2. 1998…September 12, 1988, to be exact. The expectations were particularly high, and a 10.8 household rating for “USA Today: The Television Show” in the first week, according to Nielsen, was below the 12-rating guarantee. The original hosts were Edie Magnus, Robin Young, Bill Macatee and Kenneth Walker. Midway through the first (of two) seasons, Young and Walker exited, and the hosting chores went to Edie Magnus and Bill Macatee. Magnus departed next and was replaced with correspondent Beth Ruyak. Once Macatee and Ruyak took over, the title was changed to “USA Today on TV.”
3. d) Memphis. Joe Brown later opened his own law practice before becoming a judge on the State Criminal Court of Shelby County, Tennessee. His court strip, “Judge Joe Brown,” was the No. 2 rated show at the time in syndicated court (behind “Judge Judy”). He returns in January as host of “Hot Topics with Judge Joe,” featuring Judge Joe and his guests debating the hottest issues (including pop culture, sex, health and breaking news).
For more on “Hot Topics with Judge Joe,” click here.
4. “omg! Insider,” which surfaced on January 7, 2013 and had that title until January 6, 2014. Earlier, CBS Television Distribution reached a brand licensing and content agreement with Yahoo! to pool content, which resulted in the temporary name change.
5. a) “Baywatch,” which produced 22 hour-long episodes for NBC in the 1989-90 TV season. After the network prematurely canceled it, “Baywatch” lived on for another 10 seasons (from 1991 to 2001) in first-run syndication (with a name change to “Baywatch: Hawaii” in the final two seasons). The original production company was GTG (Grant Tinker/Gannett), which also produced “USA Today: The Television Show”)
6. “Small Wonder,” which produced 96 episodes from 1985 to 1989. Shades of “Bewitched”: The Lawson family on “Small Wonder” tries to keep the robot’s existence (“Vicki”) a secret, but their nosy neighbors, the Brindles, keep on popping up at the most unexpected moments. That includes obnoxious little girl Harriet, whose father happens to be Ted Lawson’s co-worker.
7. Chuck Woolery, who hosted the original version of “Wheel of Fortune” from its 1975 premiere until December 25, 1981.
8. Six: Richard Dawson (1976-85; 1994-95); Ray Combs (1988-94), Louie Anderson (1999-2002), Richard Karn (2002-06), John O’Hurley (2006-10) and, at present, Steve Harvey. Al Roker also briefly hosted “Celebrity Family Feud” on NBC in 2008, while Steve Harvey handles the hosting chores on the recent ABC primetime version.
9. c) “Mister Ed,” which first aired in syndication from January 5 to July 2, 1961 and then on CBS from October 1, 1961 to February 6, 1966. All together now…

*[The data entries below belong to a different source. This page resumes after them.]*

Calculated properties

Calculations on monoclinic Fe2Ga3N5 (C2) with r²SCAN yield a mass density of 5.71 g/cm3 and an E_coh of 4.57 eV atom⁻¹.
With r²SCAN+rVV10, we obtain for rock-salt dysprosium arsenide a mass density of 8.16 g/cm3, a formation energy with respect to competing phases of -297 meV/atom and a DOS at the Fermi level of 0.09 per eV per atom.
Calculations on hexagonal KNb3C2S2 (P6_3/mmc) with r²SCAN yield a modulus of elasticity in shear of 70 GPa and a modulus of elasticity of 178 GPa.
With r²SCAN, we obtain for the (101) surface of chalcopyrite BeSnAs2 (I-42d) a γ_surf of 0.8 J/m2.
With r²SCAN+rVV10, we obtain for tetragonal Nb4MoGaSn2 (I4/mcm) a net magnetization of 0.0 μB/atom.
With r²SCAN, we obtain for monoclinic Y2HfO5 (C2/c) a bulk modulus B_0 of 101 GPa.
Calculations on Au4Ge3 (I41/amd) with r²SCAN yield a V/N of 20 Å³/atom.
With G₀W₀@r²SCAN, we obtain for CdIn5O8 (F-43m) a band narrowing at E_F from r2SCAN to G0W0 of -6 %, a r2SCAN+G0W0 occupied QP bandwidth of 2.69 eV and a G0W0 quasiparticle weight at the Fermi level (r2SCAN starting point) of 0.65.
Calculations on the (0001) face of rhombohedral TlTmTe2 (R-3m) with r²SCAN+rVV10 yield a γ_surf of 0.3 J/m2.
Calculations on monoclinic ZrTeSe2 (P2_1/m) with r²SCAN+rVV10 yield an E_f of -1.1 eV atom⁻¹.
With r²SCAN, we obtain for the (11-20) face of rhombohedral RaPbF6 (R-3) a γ_surf of 0.3 J/m2.
With r²SCAN, we obtain for tetragonal MgNb6In2 (I4/mmm) a net magnetization of 0.0 μB/atom.
With r²SCAN, we obtain for rhombohedral Ba6SnNb4O18 (R-3m) a net magnetization of 0.0 μB/atom.
Calculations on Ti3Be2Ge2 (Immm) with r²SCAN yield an E_f of -0.5 eV atom⁻¹.
Calculations on NaLuF4 (I41/amd) with r²SCAN yield an E_f of -3.9 eV atom⁻¹.
With r²SCAN, we obtain for the (101) face of tetragonal Mg3InGaSn3Sb8 (P-4) a γ_surf of 0.6 J/m2.
Calculations on the (100) face of tetragonal InAl4Bi2Sb3 (I-4m2) with r²SCAN+rVV10 yield a γ_surf of 0.6 J/m2.
Calculations on Ag2Sc3AsTe4 (R-3m) with r²SCAN+rVV10 yield a percentage of the positive CTE contribution offset by negative-Grüneisen modes at 300 K (r2SCAN) of 0.00 % and an adiabatic temperature change with pressure dT_ad/dP (300 K, r2SCAN with dispersion) of 9.5 K/GPa.
With r²SCAN, we obtain for tetragonal Sc4PdAu5 (P4/mmm) a ratio of the two largest principal plasma energies (smaller/larger) of 1, a solar absorptivity of a planar surface of 49 % and an a* − b* of 4.0.
With r²SCAN+rVV10, we obtain for Sc2SnSe4 (Pnma) an E_f of -1.5 eV atom⁻¹.
Calculations on cubic MgHg3 (Pm-3m) with r²SCAN yield a net magnetization of 0.0 μB/atom.
Calculations on monoclinic Ag2In2Te3S (C2) with an independent-particle absorption spectrum (r²SCAN+rVV10, shifted to HSE06's gap) yield a calculated energy of the absorption threshold above the fundamental gap of 0.12 eV, a birefringence Δn at 589 nm of 0.060 and a refractive index at a wavelength of 589 nm of 3.34.
Calculations on tetragonal Zn10Si9P16Te4 (I-4) with r²SCANh yield an E_f of -0.4 eV atom⁻¹.
With r²SCAN, we obtain for Se3S (P3121) (carriers: holes, per-atom: 0.1) a SC transition temperature (r2SCAN, hole-doped, 0.1 h⁺/atom) of 4.4 K, a r2SCAN superconducting transition temperature from anisotropic theory with 0.1 holes per atom of 4.4 K, a r2SCAN electron-phonon coupling constant λ at a doping of 0.1 holes per atom of 0.86 and an ω_log (r2SCAN, 0.1 holes/atom) of 7.4 meV.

First-principles data

With HSE06 ΔSCF on r²SCAN geometries, we obtain for a germanium atom occupying a magnesium lattice site in rock-salt magnesium monoxide (charge 0, atom: Mg with 6 O at 2.01 to 2.11 Å, 4.3 Å from the defect) (remark: such values missed their lab check, which had only other elements; the frozen core may make Mg's shifts 10 to 20% too large) a Mg 2p core-level binding energy shift from the defect-free crystal of -0.24 eV.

A horse is a horse, of course, of course,
And no one can talk to a horse of course
That is, of course, unless the horse is the famous Mr. Ed.
Go right to the source and ask the horse
He’ll give you the answer that you’ll endorse.
He’s always on a steady course.
Talk to Mr. Ed.
People yakkity yak a streak and waste your time of day
But Mister Ed will never speak unless he has something to say.
A horse is a horse, of course, of course,
And this one’ll talk ’til his voice is hoarse.
You never heard of a talking horse?
Well listen to this.
I am Mister Ed.
10. d) Robin Quivers. Howard Stern’s radio sidekick was in talks to host a show from Sony Pictures Television. It would have debuted in 2005, but there was not enough interest from stations to move forward. The most recent was Harry Connick, Jr.
The moral of that story: Never take on hosting chores unless you bring something both proven and unique (a la Judge Joe Brown) to the table.
Wishing You All a Happy, Healthy and Prosperous 2019!